Ilya Yaroshenko via Digitalmars-d digitalmars-d at puremagic.com
Tue Dec 20 05:25:35 PST 2016


On Tuesday, 20 December 2016 at 12:33:27 UTC, John Colvin wrote:

Mir uses deprecated native complex numbers because we can not 
spend days explaining why they are better then std.complex (in 
short: std.complex breaks compiler optimization logic, function 
inlining works, but it breaks optimization logic). I have already 
spend 4 hours for forum discussions and PRs about this issue 
without any result.

We are doing the best things we can do with current D. If 
something will be improved in future we will upgrade codebase.

> P.S. a good example of the sort of statement that needs more 
> explanation, at least for me:
>> The betterC
>> std.range and std.algorithm analogs would be released with new 
>> ndslice
>> implementation. Mir's algorithm would be faster then Phobos 
>> and will
>> generate less template bloat."
> How? Why? Is ndslice actually capable of the same level of 
> flexibility as std.algorithm and std.range? You're effectively 
> saying "all that stuff that Andrei (and others) designed and 
> wrote, I can do better" without really showing anyone why they 
> should believe that.

The explanation of new idioms will appear after its code.

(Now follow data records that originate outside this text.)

compound, space group, system, theory, result, measured
CaDyTiNbO4N2, Pc, -, "r²SCAN with the gap of HSE06, with independent particles", k_film(193 nm) 1.25; optical constant n of the film at a wavelength of 193 nm 2.06, -
LiTl2CrF6, Fm-3m, -, HSE, mean atomic volume 14 Å^3/atom, -
Pb2Be4O7, P63mc, -, GGA-PBEsol, shear modulus μ 85 GPa; Young's modulus 218 GPa, -
Sc2S3 (scandium sesquisulfide), C2/m, -, r²SCAN, ρ_calc 2.87 g/cc; formation energy ΔE_cp relative to the most competing phases 38 meV/atom; cohesive energy 5.54 eV per atom, "Sc2S3 (Fddd): density 2.89 g/cm³ (pycnometer), cohesive energy 5.71 eV per atom (heats of formation)"
KSrGeNbO6, F-43m, -, DD-r²SCANH with spin-orbit coupling, computed E_gap 5.3 eV, -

I did not say "better". I said "betterC" plus "faster".

Yes, i can say that for DCV library new idioms are much better 
then Phobos.

But new idioms have another issues, for example D language is not 
capable to infer their safety for many of them. Other issues is 
that there a lot of fast non CTFE-able types and their CTFE-able 
analogs.

One good things for safety and CTFE is allow multiple return 
value. In combination with `auto ref` it is _very_ powerful:

----
auto ref front()
{
   // Returns 2 values, each value is returned by reference if 
possible
   return (a.front, b.front);
}
----

This would be interesting to discuss and to have it in D in CTFE 
and @safe mode. But I am not good in DIPs.

This sorts of features is very desirable.